Item 5. Interest in Securities of the Issuer.

The response set forth in Item 5 of the Schedule 13D, as previously amended, is hereby supplemented with the following information:

(a) See items 11 and 13 on the cover pages to this Schedule 13D/A for the aggregate number of shares and the percentage of the Company’s Common Stock owned by the Reporting Persons.
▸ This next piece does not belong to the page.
Approximate values from a learned model for possibly hypothetical materials (not simulated directly)

We ran ML-r2SCAN+rVV10 on a neutral missing sulfur atom in trigonal YV6As9Au3S8 (space group P-3m1, No. 164) (sulfur chemical potential at its upper limit) and found that its formation enthalpy is 2.44 eV. When Ba2VPd4As3 (space group P-4m2) is calculated with ML-r2SCAN, the formation energy per atom is -0.77 eV atom⁻¹. We ran ML-r2SCAN on the (10-14) face of rhombohedral In2Pd3Co (space group R-3m, No. 166) and found that its E_surf is 1.28 J m⁻². When rhombohedral Mg2Cr3VO8 (space group R-3m, No. 166) is calculated with ML-r2SCAN+U and PBEsol+U, the high-frequency dielectric constant is 4.86. We ran ML-PBEsol on monoclinic La3SnMo3O7 (space group C2/c, No. 15) and found that its formation energy per atom is -2.31 eV atom⁻¹. When orthorhombic Ti3Al3CuTe12Au2 (space group C222_1, No. 20) is calculated with ML-r2SCAN+rVV10 (remark: without LO-TO splitting), the maximum zone-center phonon frequency (no LO-TO splitting) is 353 cm^-1. When CsBa7Ta4Nb4O24 (space group P4mm) is calculated with ML-PBEsol, the electron-phonon resistivity at 300 K is 15.0 μΩ cm. We ran ML-r2SCAN on a-Ga0.08Ge0.05Te0.87 (remark: a learned potential made the glass) and found that its static dielectric constant is 32.9. We ran ML-r2SCAN on a V3Rh/Cd2SeTe (110) stack and found that its interfacial energy σ is 1.24 J m⁻². When the (10-2) face of monoclinic SrZnF4 (space group P2_1/c, No. 14) is calculated with ML-r2SCAN, the ionization potential is 7.73 eV. When monoclinic Sn2Ge4O3F6 (space group C2/c, No. 15) is calculated with ML-DD-RSH-CAM with spin-orbit coupling, the estimated E_gap is 4.89 eV. We ran ML-r2SCAN on monoclinic Y2PtGe2 (space group C2/m, No. 12) and found that its formation energy per atom is -1.11 eV atom⁻¹. When orthorhombic In2SnO5 (space group Pnma, No. 62) is calculated with ML-r2SCAN, the bulk modulus B is 172 GPa. When an Os (0001) coating on Mg-terminated KMgF3 (001) is calculated with ML-r2SCAN+rVV10 (remark: this method failed a lab check), the W_sep is 0.56 J m⁻². We ran an ML model of the study of a defect (r2SCAN+rVV10, against HSE06's band edges, with one trapped carrier's self-interaction removed) on a tellurium-on-iodine substitution in orthorhombic Ge3I4Br2 (space group Fdd2, No. 43) (remark: further charges may be stable) and found that its energy of formation of the defect with the Fermi energy at the gap centre, in the growth limit that favours it is 0.01 eV. When LaAu4Al8Si (space group P4mm) is calculated with ML-r2SCAN, the modulus of rigidity is 54 GPa. When monoclinic SrZr2F10 (space group C2/c, No. 15) is calculated with ML-r2SCAN, the high-frequency dielectric constant is 2.24. We ran ML-r2SCAN+U on 6H-A phase of Ba3NiSb2O9 and found that its modulus of rigidity is 56 GPa. We ran ML-r2SCAN on the (110) face of orthorhombic Fe3BeB3 (space group Cmcm, No. 63) and found that its vacuum work function is 4.72 eV. When tetragonal Li2Hf8MgTiO20 (space group P-4m2, No. 115) is calculated with ML-HSE06, the estimated E_gap is 4.85 eV. When largely disordered BeHf on amorphous Al2O3 is calculated with ML-r2SCAN (remark: a learned potential made the glass), the unrelaxed Wad is 4.11 J m⁻². We ran ML-r2SCAN on monoclinic Cr2CoP3 (space group Pm, No. 6) and found that its Drude plasma energy ħΩ_p is 2.21 eV. When YSn2Si6O (space group R-3m) (temperature: 300) is calculated with ML-r2SCAN, the directionally averaged lattice thermal conductivity κl at 300 K for a monoisotopic composition (Peierls–Boltzmann equation, r2SCAN) is 16.7 W m-1 K-1. We ran ML-r2SCAN+rVV10 on the P–Se antisite pair in monoclinic CsCuPSe3 (space group P2_1/c, No. 14) (charge: 0) and found that its site-exchange energy for two neighboring atoms is 2.69 eV.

All percentages in this Amendment No. 11 assume there to be 101,536,779 shares of Common Stock outstanding, as reported in the Company’s quarterly report on Form 10-Q for the quarter ended June 30, 2015, filed with the Commission on August 7, 2015.
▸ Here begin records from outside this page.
Approximate values from a learned model for possibly hypothetical materials (not simulated directly):

With ML-r2SCAN+rVV10 and r2SCAN, we obtain for ZnHgSe$_2$ (Pmn2$_1$, No. 31) a largest longitudinal g of 42 mV m/N.
Calculations on Sn$_2$Sr$_3$O$_7$ (Cmc2$_1$, No. 36) with ML-r²SCAN yield a largest longitudinal g of 18 mV m/N.
With ML-r²SCAN, we obtain for ZrMgTeO$_6$ (P312, No. 149) a largest longitudinal g of 12 mV m/N.
With ML-r²SCAN, we obtain for SnGeSi2 (I-42d) a largest longitudinal g of 0 mV m/N.
With ML-r²SCAN, we obtain for Zn$_2$GeSiP$_4$ (I-4, No. 82) a largest longitudinal g of 5 mV m/N.
With ML-r²SCAN, we obtain for Ga$_3$InN$_4$ (Cm, No. 8) a largest longitudinal g of 34 mV m/N.
With ML-PBEsol+U, we obtain for GaCr$_2$SF$_9$ (Fdd2, No. 43) a largest longitudinal g of 116 mV m/N.
With ML-r²SCAN, we obtain for SnPtO$_3$ (R3c, No. 161) a largest longitudinal g of 44 mV m/N.
With ML-r2SCAN+U and HSE06, we obtain for Co$_2$Cs$_3$F$_7$ (C2, No. 5) a largest longitudinal g of 17 mV m/N.
With ML-r2SCAN+rVV10 and r2SCAN, we obtain for GaIn$_2$As$_3$ (I-4m2, No. 119) a largest longitudinal g of 9 mV m/N.
Calculations on SnRbClO$_6$ (P6$_3$22, No. 182) with ML-r²SCAN yield a largest longitudinal g of 6 mV m/N.
Calculations on Si$_3$P$_4$ (P-43m, No. 215) with ML-r²SCAN yield a largest longitudinal g of 14 mV m/N.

(b) See items 7 through 10 on the cover pages to this Schedule 13D/A.

(c) There have been no transactions in the Common Stock effected by the Reporting Persons within sixty (60) days preceding the date hereof.

Item 6. Contracts, Arrangements, Understandings or Relationships With Respect to Securities of the Issuer.

The response set forth in Item 6 of the Schedule 13D, as previously amended, is hereby supplemented with the following information:

Upon receipt of Common Stock in connection with the merger of a predecessor of WFLP with and into WFLP, WFLP became a party to the Amended and Restated Stockholders Agreement.

 

5


SIGNATURE

After reasonable inquiry and to the best of my knowledge and belief, I certify that the information set forth in this statement is true, complete and correct.

Dated: November 3, 2015

 

STEPHEN A. WYNN

/s/ Stephen A. Wynn

Stephen A. Wynn


SIGNATURE

After reasonable inquiry and to the best of my knowledge and belief, I certify that the information set forth in this statement is true, complete and correct.

Dated: November 3, 2015

 

ELAINE P. WYNN

/s/ Elaine P. Wynn

Elaine P. Wynn


SIGNATURE

After reasonable inquiry and to the best of my knowledge and belief, I certify that the information set forth in this statement is true, complete and correct.

Dated: November 3, 2015

 

WYNN FAMILY LIMITED PARTNERSHIP

 

By: Wynn GP, LLC, its general partner

 

By: Stephen A. Wynn Revocable Trust

U/D/T/ Dated June 24, 2010, its manager

/s/ Stephen A. Wynn

By: Stephen A. Wynn

Title: Trustee


EXHIBIT INDEX

 

Exhibit

  

Description

12    Joint Filing Agreement, dated April 21, 2003, between Stephen A. Wynn and Elaine P. Wynn (previously filed as Exhibit (g) to the Schedule 13D/A of Stephen A. Wynn and Elaine P. Wynn, Commission File No. 005-78590, filed on April 21, 2003 and incorporated herein by reference).